Building a Railway Economy

 The largest cities in Kenya today have a thing in common, all the three have been important railway terminals for a long time. Nairobi became Kenya’s capital city in early 1900’s when the swampy town became connected to Mombasa port through a railway line. Kisumu on the other hand has expanded in size since 1901 when the railway line was connected to the lake port. The difference in size between Kisumu and Port Victoria is largely attributable to the fact that Kisumu is a key railway terminal for goods arriving from Mombasa for Shipment to Jinja and Port Bell in Uganda. Port Victoria, which had been initially considered by British Colonialists to host the Lake Port connecting Mombasa to Uganda has remained a small town incomparable to Kisumu for the obvious reason. President Kenyatta has invested billions of Kenya Shillings to the construction of the Mombasa – Suswa Standard Gauge Railway with a further rehabilitation of the Thika – Nanyuki Meter Gauge Railway. This efforts will see opening up of trade in the country.

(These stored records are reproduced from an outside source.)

DFT results

Task: estimate the DFT-r2SCAN result for a Ga atom (bonded to 5 O at 1.79 to 2.22 Å) in amorphous Ga-Zn mixed oxide with a molar Ga-to-Zn ratio of 5:1 (defect-free, melt-quenched sample 1) (remark: such values missed their lab check; a learned potential made the glass; the sign means little, as η is near 1).
Answer: NQCC C_Q for Ga-71 24.3 MHz and η (EFG) 0.96

Q: What does DFT-r2SCAN give for an O atom (bonded to 3 Ga; 3.84 Å from the defect) at an O vacancy holding one H (charge +1; as H on metal; the missing O was bonded to 2 Ga and 1 Zn; nearest metals Ga at 1.8 Å, Zn at 2.0 Å, Ga at 2.8 Å, Zn at 3.2 Å and In at 3.3 Å) in amorphous InGaZnO4 (remark: such values missed their lab check; a learned potential made the glass)?
A: The nuclear quadrupole coupling constant C_Q of ¹⁷O is 5.86 MHz and the η (EFG) is 0.22.

Q: What does LC-ωPBE-D3(BJ)/SMD//B3LYP-D4 give for the aqueous cleavage of the Hf-O bond of Hf(OH)3-OTi(OH)3 (a cluster model of doped or mixed HfO2) by HF2⁻ (microsolvated by 3 extra waters, 1 mol/L etchant, metal binds the entering ligand first) (remark: this method missed its lab check; the vibrations don't confirm a saddle; includes the metal's uptake of water; the metal may hold too few waters; forms with a further bridge, which can be much lower, were left out)?
A: The free energy of the Hf–F bond-forming transition state TS1 relative to the isolated reactants at 25 °C is -6.6 kJ mol⁻¹.

Task: estimate the rev-vdW-DF2 result for CH3CH* dissociation to CH3* and CH* on the mixed Ni/Si termination of NiSi(010) (b < a < c setting) (remark: not checked against measurements).
Answer: energy change of the surface reaction, each species adsorbed on its own -0.12 eV

Q: What does RPBE on rescaled r2SCAN geometries give for the V_Ti–S complex in titanium nitride (#225) (S coordinated by 2 N) (remark: not checked against measurements; the small cell strains the interstitial, raising its energy)?
A: The vacancy trapping energy of interstitial sulfur neglecting zero-point energy (positive when trapping is favorable) is 1.92 eV and the energy released when the vacancy captures an interstitial S atom (positive if exothermic, with r²SCAN zero-point correction) is 1.93 eV.

Task: estimate the a collision-limit estimate on PBE0-D3(BJ) with Lindemann falloff result for the gas-phase reaction Al(N(CH3)2)2(MeCp) → Al(N(CH3)2)(CH3N)(MeCp) + CH3 (remark: not checked against measurements).
Answer: decadic logarithm of the maximum rate coefficient in s⁻¹ at 300 °C in 100 Pa of N2 -11.0

Task: estimate the LDA on r2SCAN+rVV10 geometries result for a free-standing (100) film of 8 cation layers cut from polar orthorhombic (Pca21) HfO2 (polar axis c, with 2 H2O taken up on each face per 25 Å² cell) (remark: not checked against measurements).
Answer: energy measured from the monoclinic (P21/c) bulk and a reservoir of free H2O at 0 K -45.9 meV per cation and total energy of the corresponding bulk phase relative to the bulk m-phase (P21/c) 48.6 meV per cation

Task: estimate the r2SCAN on HSE06 geometries result for a complex of chlorine incorporated on the oxygen sublattice and an oxygen-site vacancy in α-alumina (charge 0, spin 1/2, about C1 symmetry, nucleus: Al with 5 O at 1.82 to 2.06 Å, 2.56 Å from the atom with the most spin) (remark: the isotropic part lacks core polarization).
Answer: ²⁷Al Fermi contact coupling A_iso 453 MHz and ²⁷Al dipolar hyperfine coupling b (A_∥ = a_iso + 2b) 22.8 MHz

Task: estimate the RPBE//rev-vdW-DF2 result for atomic phosphorus overlayer on the nickel (111) surface (A = 0.85 nm²) (remark: not checked against measurements).
Answer: mean formation energy per adsorbate at 16.5 per nm², against PH3(g) and H2(g) -0.45 eV and mean formation energy per adsorbate at 18.9 per nm², against PH3(g) and H2(g) -0.28 eV

Q: What does DFT-r2SCAN give for wurtzite GaN with 25% Ca and 25% Si on the cation sublattice (zero stress, one Ga24Ca12Si12N48 special quasirandom structure (SQS)) (remark: not checked against measurements)?
A: The ε_11^S (static, ⊥ c) is 11.11 and the ε_33^S (static) is 12.01.

Task: estimate the B3LYP-D4/C-PCM with no outer waters result for C5H5N(aq) (singlet; ligand, in any protonation state: pyridine).
Answer: highest harmonic vibrational frequency 3210 1/cm

Q: What does r2SCAN-D4//ωB97X-D3(BJ) give for the gas-phase ion-pair formation e⁻ + SiPh(OMe)2 → SiPh(OMe)⁺ + OCH3⁻ + e⁻ (remark: not checked against measurements)?
A: The 0 K thermochemical threshold energy is 9.31 eV.

Task: estimate the transition-state theory on rev-vdW-DF2//r2SCAN+rVV10 result for the reaction O-[C4H12NSi]* + Ru(EtCp)2 → O-Ru(EtCp)* + [C4H12NSi]EtCp (Ru(EtCp)2 = bis(ethylcyclopentadienyl)ruthenium) at a full inhibitor layer of bis(dimethylamino)dimethylsilane (bound by SiMe2(NMe2)2 + H* → SiC4H12N* + C2H7N; 2.0 per nm²), less one molecule per cell, on β-Si3N4(0001) slab carrying 6.0 OH and 6.0 NH surface groups per nm² (1.50 nm² supercell, gas pressure 10 Pa) (remark: not checked against measurements; from a constrained structure, not a true saddle; the slab has a lower form; with estimated vibrations).
Answer: base-10 logarithm of the unimolecular rate constant from the adsorbed state in s⁻¹ at 250 °C -45.4

Task: estimate the HSE06-D3(BJ)//r2SCAN+rVV10 result for the reaction C4H7O2* + H* → nPrCOOH at a full inhibitor layer of butanoic acid (bound by nPrCOOH + OH* → C4H7O2* + H2O; 3.4 per nm²) on non-crystalline SiO2 with 4.1 surface OH groups per square nanometer (supercell area of 1.45 nm²) (remark: r2SCAN+rVV10 missed its lab check on layers' densities and losses; one patch of a glass that a learned potential made; the slab has a lower form).
Answer: reaction energy including product desorption 1.60 eV

Task: estimate the rev-vdW-DF2//r2SCAN+rVV10 result for the etch step (*Ge)GeF3 + HF(g) + H2O(g) → *GeH + GeF4(g) + H2O(g) (HF breaking the last Ge-Ge back bond, with H2O as the proton's relay; once the site has reacted with 2 HF) on (2×1)-reconstructed Ge(100) surface with each dimer atom capped by a single H (in-plane cell area of 1.28 nm²) (remark: not checked against measurements; may include the relief of strain in an etched pit).
Answer: energy of reaction for infinitely separated reactants and products 0.58 eV, energy of reaction from infinitely separated reactants to surface-bound products prior to desorption 0.20 eV and energy required to desorb both gaseous products 0.37 eV

Task: estimate the r2SCAN+rVV10 result for gold cluster containing 6 atoms, supported on platinum(111) (most stable structure located, not reacted with the substrate) (remark: this method missed its lab check; a larger cell may hold a lower, longer shape; the program warned about an electronic state).
Answer: island binding energy per atom with respect to well-separated adatoms (> 0 if bound) 0.30 eV, single-atom removal energy, referenced to an isolated adatom on the surface 0.49 eV, ΔE per atom relative to bulk metal 0.16 eV, binding energy per atom relative to free atoms (positive = bound) 3.66 eV, energy to split into supported clusters of 4 and 2 atoms 0.77 eV and energy to split into supported clusters of 3 and 3 atoms 0.84 eV

Q: What does PBE0-D3(BJ)/SMD//B3LYP-D4 give for the formation of CH3CH2OH and Si(OH)(OCH2CH3)3 from Si(OCH2CH3)4 and H2O in aqueous solution (undissociated solutes at 1 mol L⁻¹ in pure water, no explicit solvent molecules) (remark: checked against only a few measurements)?
A: The Gibbs free energy of reaction at 25 °C is -16.5 kJ mol⁻¹.

Task: estimate the RPBE on rescaled r2SCAN geometries result for an unsupported (110) film with a thickness of 0.38 nm, made of nickel disilicide (#225) (number of atomic layers N = 2).
Answer: density of states at the Fermi level 0.267 states/(eV atom)

Task: estimate the DFT-HSE06 result for a complex of the carbon interstitial and the oxygen interstitial in silicon-I (spin magnetic moments of 1 and 0 μB in charge states +1 and 0, respectively) (remark: such values missed their lab check).
Answer: lattice relaxation energy in charge state +1, starting from the relaxed structure of charge state 0 0.10 eV, Huang–Rhys factor in charge state +1, starting from the geometry of charge state 0 2.7, effective phonon frequency ħΩ for charge state +1 in the +1/0 configuration coordinate diagram 36 meV, lattice relaxation energy in charge state 0, starting from the relaxed structure of charge state +1 0.10 eV, Huang–Rhys factor in charge state 0, starting from the geometry of charge state +1 2.7 and effective phonon frequency ħΩ for charge state 0 in the +1/0 configuration coordinate diagram 38 meV

Task: estimate the HSE06 ΔSCF on r2SCAN geometries result for a complex of fluorine incorporated on the carbon sublattice and the fluorine interstitial in 4H-silicon carbide (4H polytype, charge +2, on the C site with 4 Si at 1.89 Å, atom: F with 2 Si at 1.76 to 1.77 Å and 1 F at 2.03 Å, part of the defect) (remark: such values missed their lab check, which had only other elements).
Answer: F 1s core-level shift with respect to F_C in the +1 charge state 0.72 eV

Task: estimate the DFT-r2SCAN result for a complex of carbon incorporated on the oxygen sublattice and silicon incorporated on the zirconium sublattice in m-zirconia (charge +2, at a 3-fold site of O, C1 symmetry, atom: the defect's C, with 2 O, 1 Si and 1 Zr as neighbours).
Answer: single-atom spring constant k_max along the stiffest direction with all other atoms clamped 36.0 eV/Å², on-site force constant along the intermediate principal axis (all other atoms fixed) 22.5 eV/Å² and smallest eigenvalue of the on-site force-constant matrix with all other atoms held fixed 16.1 eV/Å²

Q: What does r2SCAN on r2SCAN+rVV10 geometries give for the reaction Si-CH3 + CH3OH → Si-OCH3 + CH4 of one molecule with one Si-CH3 bond in organosilicate glass (SiCOH) with two methyl groups to three Si (modelled as Si27C18O45H54) (at one 1.83 Å bond picked as typical, with the attacked Si bonded to 3 O and 1 C, and the leaving C to 3 H and 1 Si at angles of 109°, 111° and 112° to the bond) (remark: not checked against measurements; the glass is a bond-switching model)?
A: The pre-reaction complex (PRC) formation energy from the free gas molecule and the empty glass host is -0.14 eV.

Q: What does DFT-PBEsol give for V_La-V_Si divacancy in lanthanum disilicide (#141) (remark: the same calculation in r2SCAN missed its lab check on diffusion in compounds; a lower path may exist)?
A: The migration barrier perpendicular to the c axis is 1.93 eV, the activation enthalpy of diffusion perpendicular to c, ΔH_f + ΔH_m, at stoichiometry and 300 °C is 3.87 eV, the E_m along c is 1.93 eV and the activation enthalpy for diffusion parallel to c, ΔH_f + ΔH_m, at stoichiometry and 300 °C is 3.87 eV.

Task: estimate the optB88-vdW//rev-vdW-DF2 result for the reaction Cu(hfac)(vtms)(g) + 3 Al(CH3)3(g) → CuAl2(s) + Al(hfac)(CH3)2(g) + vtms(g) + 7/3 CH3CCH(g) + 35/6 H2(g) (hfac: hexafluoroacetylacetonate, vtms: vinyltrimethylsilane, SiC5H12) (remark: this method missed its lab check, putting depositions too far uphill).
Answer: electronic energy change of the reaction, ΔE 4.35 eV, free energy of reaction, ΔG_r, at 200 °C and a partial pressure of 1 bar for each gas 0.21 eV, free energy of reaction, ΔG_r, at 300 °C and a partial pressure of 1 bar for each gas -0.45 eV and free energy of reaction, ΔG_r, at 400 °C and a partial pressure of 1 bar for each gas -1.12 eV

Naivasha and Nanyuki are some of the Key terminals which are expected to grow into cities by Kenya’s centenary. Malaba border in Western Kenya is also expected to grow into a large town should the initial plan to extend the SGR to Uganda be implemented.

Construction of a good road network is also very key in urbanizing the country’s trade centers, this is why Kenol, Mau Summit and Makutano Junctions are upcoming towns. In his book, The Wealth of Nations, Adam Smith states that the wealth of any nation is not so much dependent on the amount of money circulating as it is dependent on the amount of goods and services changing hands. For goods and services to change hands, the economy of a country should be opened up through road, railway, and air and sea infrastructure. Movement of passengers and commodities expands markets for trade and wealth creation. Therefore as the country endeavors to eradicate poverty through industrialization by 2030, more roads are supposed to be upgraded to bitumen standards, more towns must be connected to the railway line, more air and sea ports should be constructed and internet speed needs to be further upgraded. This will create an enabling environment for new businesses to start and create millions of jobs for Kenya.